Rand officials said the study looked at the need for “a U.S. Stability Police Force, the major capabilities it would need if created, where in the federal government it would best be headquartered, and how it should be staffed.”

The federally funded research was done specifically for the U.S. Army.

The study also said, “Our analysis clearly indicates that the United States needs an SPF or some other way to accomplish the SPF mission.”

“Analysis of stability operations over the past two decades indicates that an SPF should have two major objectives.” the report said. “The first is to help establish a secure environment in which people and goods can circulate safely, and licit political and economic activity can take place free from intimidation.

“The second is to help build a high-end indigenous policing capacity so that the host government can establish security on its own.”

WND reported a year ago that U.S. Rep. Charlie Rangel, D-N.Y., introduced the Universal National Service Act that would require “all persons” from ages 18 to 42 “to perform national service, either as a member of the uniformed services or in civilian service in furtherance of the national defense and homeland security.”

His idea was to authorize “the induction of persons in the uniformed services during wartime to meet end-strength requirements of the uniformed services, and for other purposes.”
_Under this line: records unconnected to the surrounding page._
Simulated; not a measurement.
{"formula": "Nb4O5", "space_group": "P4_2/nmc", "property": "a calculation that gave no result", "of": {"calculation": "a swap", "settings": {"elements": "electronegative"}}, "method": {"name": "a swap, for the crystal as relaxed in r²SCAN", "program": "dft"}, "notes": ["The remaining notes are on the crystal's structure and ground state.", "r²SCAN can choose the wrong magnetic order, or give one to a crystal that really has none."], "caution": "The crystal's structure or ground state is in some doubt; see the notes after the results.", "structure": {"origin_choice": 2, "cell": {"a": 6.657, "c": 4.818}, "sites": [["Nb", "8g", 0.25, 0.046, 0.0456], ["O", "2a", 0.75, 0.25, 0.75], ["O", "8f", 0.5365, 0.4635, 0.25]], "relaxed_in": "r²SCAN", "starting_structure": "a measured one from the Crystallography Open Database"}, "ground_state": {"method": "r²SCAN", "program": "dft", "energy_above_hull_meV_per_atom": 14, "magnetic_order": "antiferromagnetic"}, "notes_on_the_results": {"notes": ["The calculation didn't finish.", "The remaining notes are on the crystal's structure and ground state.", "In r²SCAN, a gap as narrow as this crystal's is often half the real one, or less."]}, "run_times": {"this_calculation": ["The learned potential PET-OMat, relaxations of a supercell with an antisite pair (108 atoms, 5 defect positions): 85 s on 16 vCPUs (AMD EPYC).", "r²SCAN relaxation in a fixed cell, 6 runs (108 atoms, 12 k-points, spin-polarised): from 71 min (14 steps) to 1.9 h (27 steps) on 16 vCPUs (AMD EPYC), summing to 9.0 h.", "r²SCAN single point, 12 runs (spin-polarised): from 24 s (36 atoms, 36 k-points) to 33 min (108 atoms, 12 k-points) on 16 vCPUs, summing to 2.8 h.", "r²SCAN single point, 8 runs (108 atoms, 12 k-points, spin-polarised): 19 to 76 min each on 32 vCPUs, summing to 5.1 h.", "r²SCAN single point, with its SCF unconverged, 3 runs (108 atoms, 12 k-points, spin-polarised): 26 to 38 min each on 16 vCPUs (AMD EPYC), summing to 1.7 h.", "r²SCAN relaxation in a fixed cell, with its SCF unconverged (108 atoms, 12 k-points, spin-polarised, 12 steps): 94 min on 16 vCPUs (AMD EPYC).", "r²SCAN relaxation in a fixed cell, unfinished (108 atoms, 12 k-points, spin-polarised): 5.0 h on 32 vCPUs (AMD EPYC).", "Together these used 567 vCPU-hours."]}}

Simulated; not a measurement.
{"formula": "Hf2CoRu5B2", "space_group": "P4/mbm", "property": "plasma frequency and Fermi velocity", "method": {"name": "r²SCAN", "program": "The DFT code and BoltzTraP2 26.3.1", "known_error": "In our tests on 28 metals, its plasma frequencies missed the measured ones by 13% in the median and were mostly too high, most of all in the magnets Fe and FeSn, at 1.7 and 2.6 times the measured."}, "notes": ["BoltzTraP2 interpolated the bands from 96 irreducible k-points. The sums over the Fermi surface are at 300 K, without spin–orbit coupling. The plasma frequency is Drude's, unscreened. All electrons are taken to have one mean free path λ, which isn't calculated. Correlations that make electrons heavier are left out.", "These are the figures of the magnetic order that is given, and can change much with that order.", "The remaining notes are on the crystal's structure and ground state.", "r²SCAN can give a metal moments that are too large, or that the real one lacks, and can choose the wrong order."], "values": {"plasma_frequency_eV": 3.04, "rms_fermi_velocity_1e5_m_per_s": 3.44, "resistivity_times_mean_free_path_1e-16_ohm_m2": 19.8, "lowest_plasma_frequency_eV": 2.56, "highest_plasma_frequency_eV": 3.81, "resistivity_times_mean_free_path_along_best_axis_1e-16_ohm_m2": 12.8, "resistivity_times_mean_free_path_along_worst_axis_1e-16_ohm_m2": 27.1, "spin_polarisation_of_current_percent": 33}, "structure": {"cell": {"a": 9.243, "c": 3.051}, "sites": [["Hf", "4g", 0.1756, 0.6756, 0], ["Co", "2a", 0, 0, 0], ["Ru", "2c", 0, 0.5, 0.5], ["Ru", "8j", 0.0713, 0.2133, 0.5], ["B", "4g", 0.3753, 0.8753, 0]], "relaxed_in": "r²SCAN", "starting_structure": "a calculated one from the Alexandria database"}, "ground_state": {"method": "r²SCAN", "program": "dft", "energy_above_hull_meV_per_atom": 0, "magnetic_order": "ferromagnetic"}, "notes_on_the_results": {"notes": ["The plasma frequency is 2.56 eV in the ab plane and 3.81 along c, with a root mean square of 3.04.", "The resistivity times λ is 27.1 × 10⁻¹⁶ Ω m² in the ab plane and 12.8 along c, with a harmonic mean of 19.8.", "The mean plasma frequency is 2.48 eV for the majority spin and 1.75 eV for the minority spin, which add in squares. In these sums the two spins have 0.21 and 0.18 states per eV and atom, with root-mean-square velocities of 3.86 and 2.89 × 10⁵ m/s. With one relaxation time, the current's spin polarisation is 33%, in favour of the majority spin."]}, "run_times": {"this_property": ["r²SCAN single point with band energies, 3 runs (20 atoms, 352 k-points, spin-polarised): from 73 s (bands at 45 k-points) to 3.2 min (bands at 320 k-points) on 16 vCPUs (Intel Xeon), summing to 6.0 min.", "BoltzTraP2, band interpolation and Boltzmann transport, 2 runs (20 atoms, 29 bands): 4 s (45 irreducible k-points) and 5 s (96 irreducible k-points) on 4 vCPUs (Intel Xeon).", "Together these used 96 vCPU-minutes."]}}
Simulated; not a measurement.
{"formula": "NaSc(CN2)2", "space_group": "Pbcn", "property": "Bader charges", "method": {"name": "r²SCAN, with Bader's analysis of the density", "program": "our DFT code", "known_error": "In our tests on over 100 crystals, our DFT code's and VASP's mean charges of an element differed by 0.01 e in the median, and by about 0.3 e at most, in perchlorates, where our DFT code's match a calculation with all the electrons."}, "notes": ["A Bader charge is not an oxidation state: in a salt it's usually smaller, and in an alloy it also counts how the atoms share the space.", "Our own script averages the atoms' charges, and gives any maximum of the density on a bond between two like atoms of a non-metal or metalloid to those atoms.", "The remaining notes are on the crystal's structure and ground state.", "The gap in r²SCAN is typically 20 to 30% too narrow, by our tests."], "structure": {"cell": {"a": 9.663, "b": 7.094, "c": 5.919}, "sites": [["Na", "4c", 0, 0.1203, 0.25], ["Sc", "4c", 0, 0.6223, 0.25], ["C", "8d", 0.2446, 0.3716, 0.0903], ["N", "8d", 0.1194, 0.4016, 0.0657], ["N", "8d", 0.1328, 0.1566, 0.614]], "relaxed_in": "r²SCAN", "starting_structure": "a calculated one from the Open Quantum Materials Database"}, "values": {"mean_charges_e": {"Na": 0.88, "Sc": 2.09, "C": 1.79, "N": -1.64}, "mean_basin_volumes_Å3": {"Na": 8.6, "Sc": 8.9, "C": 6.7, "N": 17.6}}, "ground_state": {"method": "r²SCAN", "program": "our DFT code", "energy_above_hull_meV_per_atom": 0, "magnetic_order": "none"}, "run_times": {"this_property": ["Our DFT code, r²SCAN single point with Bader charges (32 atoms, 96 k-points): 10 s on 16 vCPUs (AMD EPYC)."]}}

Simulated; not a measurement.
{"formula": "SmRh6Ge4", "space_group": "P-6m2", "property": "Bader charges", "method": {"name": "r²SCAN, with Bader's analysis of the density", "program": "our DFT code", "known_error": "In our tests on ten compounds of lanthanides with 4f in the core, our DFT code's charge on the lanthanide was 0.03 to 0.08 e higher than VASP's, and no other element's differed by more."}, "notes": ["Sites are numbered by element in the order of the structure's list, and are given only where an element's atoms differ by 0.05 e or more.", "A Bader charge is not an oxidation state: in a salt it's usually smaller, and in an alloy it also counts how the atoms share the space.", "Our own script averages the atoms' charges, and gives any maximum of the density on a bond between two like atoms of a non-metal or metalloid to those atoms.", "Electrons between the atoms, as in an electride, count as an atom's unless the density has a maximum there.", "The remaining notes are on the crystal's structure and ground state.", "Sm is calculated as trivalent, with its 4f electrons held in the core, so their moment and levels are left out. Its PAW file is pslibrary's, regenerated with an added f projector that was set by agreement with VASP."], "structure": {"cell": {"a": 7.154, "c": 3.841}, "sites": [["Sm", "1a", 0, 0, 0], ["Rh", "3j", 0.5332, 0.4668, 0], ["Rh", "3k", 0.1999, 0.8001, 0.5], ["Ge", "1c", "1/3", "2/3", 0], ["Ge", "3k", 0.8022, 0.1978, 0.5]], "relaxed_in": "r²SCAN", "starting_structure": "a calculated one from the Materials Project"}, "values": {"mean_charges_e": {"Sm": 1.67, "Rh": -0.46, "Ge": 0.27}, "charges_of_unlike_sites_e": {"Rh1": -0.39, "Rh2": -0.53, "Ge1": 0.47, "Ge2": 0.2}, "mean_basin_volumes_Å3": {"Sm": 17.4, "Rh": 16.6, "Ge": 13.3}}, "ground_state": {"method": "r²SCAN", "program": "our DFT code", "energy_above_hull_meV_per_atom": 0, "magnetic_order_without_4f_moments": "none"}, "run_times": {"this_property": ["Our DFT code, r²SCAN single point with Bader charges (11 atoms, 637 k-points): 59 s on 4 vCPUs (AMD EPYC)."]}}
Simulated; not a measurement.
{"formula": "Sr2AgSn", "space_group": "P4/mmm", "property": "plasma frequency and Fermi velocity", "method": {"name": "r²SCAN", "program": "The DFT code and BoltzTraP2 26.3.1", "known_error": "In our tests on 28 metals, its plasma frequencies missed the measured ones by 13% in the median and were mostly too high, most of all in the magnets Fe and FeSn, at 1.7 and 2.6 times the measured."}, "notes": ["BoltzTraP2 interpolated the bands from 165 irreducible k-points. The sums over the Fermi surface are at 300 K, without spin–orbit coupling. The plasma frequency is Drude's, unscreened. All electrons are taken to have one mean free path λ, which isn't calculated. Correlations that make electrons heavier are left out."], "values": {"plasma_frequency_eV": 4.66, "rms_fermi_velocity_1e5_m_per_s": 8.15, "resistivity_times_mean_free_path_1e-16_ohm_m2": 19.4, "lowest_plasma_frequency_eV": 2.45, "highest_plasma_frequency_eV": 5.43, "resistivity_times_mean_free_path_along_best_axis_1e-16_ohm_m2": 14.2, "resistivity_times_mean_free_path_along_worst_axis_1e-16_ohm_m2": 73.5}, "structure": {"cell": {"a": 3.862, "c": 8.362}, "sites": [["Sr", "2g", 0, 0, 0.2417], ["Ag", "1c", 0.5, 0.5, 0], ["Sn", "1d", 0.5, 0.5, 0.5]], "relaxed_in": "r²SCAN", "starting_structure": "a calculated one from the Alexandria database"}, "ground_state": {"method": "r²SCAN", "program": "dft", "energy_above_hull_meV_per_atom": 114, "magnetic_order": "none"}, "notes_on_the_results": {"notes": ["The plasma frequency is 5.43 eV in the ab plane and 2.45 along c, with a root mean square of 4.66. On their own k-mesh, these sums have 0.39 states per eV and atom at the Fermi level.", "The resistivity times λ is 14.2 × 10⁻¹⁶ Ω m² in the ab plane and 73.5 along c, with a harmonic mean of 19.4.", "The remaining notes are on the crystal's structure and ground state.", "Another structure of this formula, one built by analogy with a form of Ca₂AgSn, in space group Fm-3m, lies 49 meV per atom below the crystal."]}, "run_times": {"this_property": ["r²SCAN single point with band energies, 3 runs (4 atoms, 384 k-points): from 12 s (bands at 165 k-points) to 24 s (bands at 320 k-points) on 4 vCPUs (Intel Xeon), summing to 51 s.", "BoltzTraP2, band interpolation and Boltzmann transport, 2 runs (4 atoms, 4 bands): 8 s (72 irreducible k-points) and 8 s (165 irreducible k-points) on 4 vCPUs (AMD EPYC).", "Together these used 4.5 vCPU-minutes."]}}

Rangel’s plan specified that “national service” means “military service or service in a civilian capacity that, as determined by the president, promotes national defense, including national or community service and service related to homeland security.”

“It is the obligation of every citizen of the United States, and every other person residing in the United States, who is between the ages 18 and 42 to perform a period of national service as prescribed in this title,” it specified.

It would require that the president provide “for the induction” of people to the service corps.

“Except as otherwise provided in this section, the period of national service performed by a person under this title shall be two years,” Rangel wrote.

Conscientious objectors would be ordered “to perform national civilian service … as the president may prescribe.”

WND also reported earlier when Obama signed into law the “GIVE Act,” H.R. 1388, which massively expands the National Service Corporation and allocates to it billions of dollars.

Officials said at that time the law would allow for the “managing” of up to 8 or 9 million people.

That bill included a “National Service Reserve Corps” whose members have completed a “term of national service,” “training” and “not less than 10 hours of volunteering each year.”

Joseph Farah, founder and editor of WND, used his daily column when the issue originally arose to alert Americans of the plans. He then elevated the issue with a call to all reporters to start asking questions.

“If we’re going to create some kind of national police force as big, powerful and well-funded as our combined U.S. military forces, isn’t this rather a big deal?” Farah wrote. “I thought Democrats generally believed the U.S. spent too much on the military. How is it possible their candidate [at the time] is seeking to create some kind of massive but secret national police force that will be even bigger than the Army, Navy, Marines and Air Force put together?

“Is Obama serious about creating some kind of domestic security force bigger and more expensive than that? If not, why did he say it? What did he mean?” Farah wrote.